DOCUMENT PASSAGE >>
■ ■ ■ ■ ■

Return values in an array of hashes - arrays

I have an assignment that I cannot figure out where my mistake lies. I have a large array of hashes all under the method twitter_data. The hash is structured as such.
def twitter_data
[{"User"=>
{"description"=>
"Description here",
"last twenty tweets"=>
["tweets written out here"],
"number of followers"=>1000,
"number of friends"=>100,
"latest tweet"=>
"tweet written out here",
"number of tweets"=>1000,
"location"=>"Wherever, Wherever"}},]
end
Now if I wanted to for instance list all of the users and their descriptions I thought the code would read as such.
twitter_data.each do |twitter_data|
puts "#{twitter_data[:twitter_data]}: #{twitter_data[:description]}"
end
But the output for that just gives me about seven :, without the username in front of it or the description afterwards.

As you can see the description key is nested into another hash which key is User. I don't know which is the other key you want to print because data seems incomplete but if you wanted to print just the descriptions this one should work
twitter_data.each do |user_data|
description = user_data["User"]["description"]
puts description
end

There are a couple of reasons why this does not work:
1) The twitter_data element inside the each looks like this { 'User' => { 'description'.... On that hash, the value stored under the :description key is nil.
2) Even if you where to refer to the correct hash via twitter_data['User'] you would still be using symbols (e.g. :description) instead of strings. So even then, the value stored for the keys would be nil.
3) You are referencing elements that do not seem to exist in the hash even if one where to use strings (e.g. :twitter_data). Now this might simply be due to the example selected.
What will work is to correctly reference the hashes:
twitter_data.each do |data|
user_hash = data['User']
puts "#{user_hash['twitter_data']}: #{user_hash['description']}"

■ ■ ■ ■ ■

DIRECTIONS FOR THIS TASK >>
Please answer these questions about the thread on hash values:
1. What does the output of the first code attempt show?
2. Under which key is the description key nested?
3. According to the last reply, what is used in place of strings for the keys?

■ ■ ■ ■ ■

## Bi₂RuTiO₆ (C2/m, #12), at 8 GPa
r2SCAN results
electronic DOS in a window of about ±0.2 eV centered on the Fermi energy: 0.300 states/eV per atom

## Cu₃Pb (Pmmn, #59)
MS-B86bl results
electronic DOS in a window of about ±0.2 eV centered on the Fermi energy: 0.294 states/eV per atom

## USi₂ (P6/mmm, #191)
HSE06 results
remark: doubtful: it relaxed to a cell whose proportions differ from the given one's by over 8%
electronic DOS in a window of about ±0.2 eV centered on the Fermi energy: 0.459 states/eV per atom
average vF: 5.041 10⁵ m/s

## TaVW6 (Cmmm)
LDA results
remark: doubtful
electronic DOS in a window of about ±0.2 eV centered on the Fermi energy: 0.350 states/eV per atom

## MoOs₃ (Pmmn, #59)
PBEsol results
electronic DOS in a window of about ±0.2 eV centered on the Fermi energy: 0.769 states/eV per atom
G_Hill: 233.5 GPa
Young's modulus E in the Hill approximation: 583.8 GPa
Poisson's ratio (Voigt–Reuss–Hill average): 0.250
longitudinal wave velocity of the polycrystalline aggregate: 5.998 km s⁻¹
polycrystalline shear wave velocity: 3.464 km s⁻¹

## Li2Ni3As (R-3m)
PBEsol results
electronic DOS in a window of about ±0.2 eV centered on the Fermi energy: 0.524 states/eV per atom

## LaCu₆As₂ (P4/mmm, #123), on the lattice of SrCu6As2
PBEsol results
electronic DOS in a window of about ±0.2 eV centered on the Fermi energy: 0.355 states/eV per atom

## Ni2Te (Cmcm)
HSE06 results
electronic DOS in a window of about ±0.2 eV centered on the Fermi energy: 0.547 states/eV per atom

## ZrAgGe₂ (P4/nmm, #129), on the lattice of ZrCuGe2
MS-B86bl results
remark: doubtful
electronic DOS in a window of about ±0.2 eV centered on the Fermi energy: 0.401 states/eV per atom

## Ba₃GaAlSn₂ (Imm2, #44)
vdW-DF-cx results
electronic DOS in a window of about ±0.2 eV centered on the Fermi energy: 0.366 states/eV per atom

## RuPtAg2Al4 (P4mm)
r2SCAN results
electronic DOS in a window of about ±0.2 eV centered on the Fermi energy: 0.190 states/eV per atom

## RuS₂ (P6₃/mmc, #194)
r2SCAN+D3(BJ) results
electronic DOS in a window of about ±0.2 eV centered on the Fermi energy: 0.803 states/eV per atom
G_Hill: 25.41 GPa
Young's modulus E in the Hill approximation: 66.63 GPa
total energy with respect to the pyrite-type structure: 533.5 meV/atom
Poisson's ratio (Voigt–Reuss–Hill average): 0.311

■ ■ ■ ■ ■

SOLVED EXERCISE >>
1. About seven colons, without the username before them or the description after them.
2. "User"
3. Symbols, such as :description.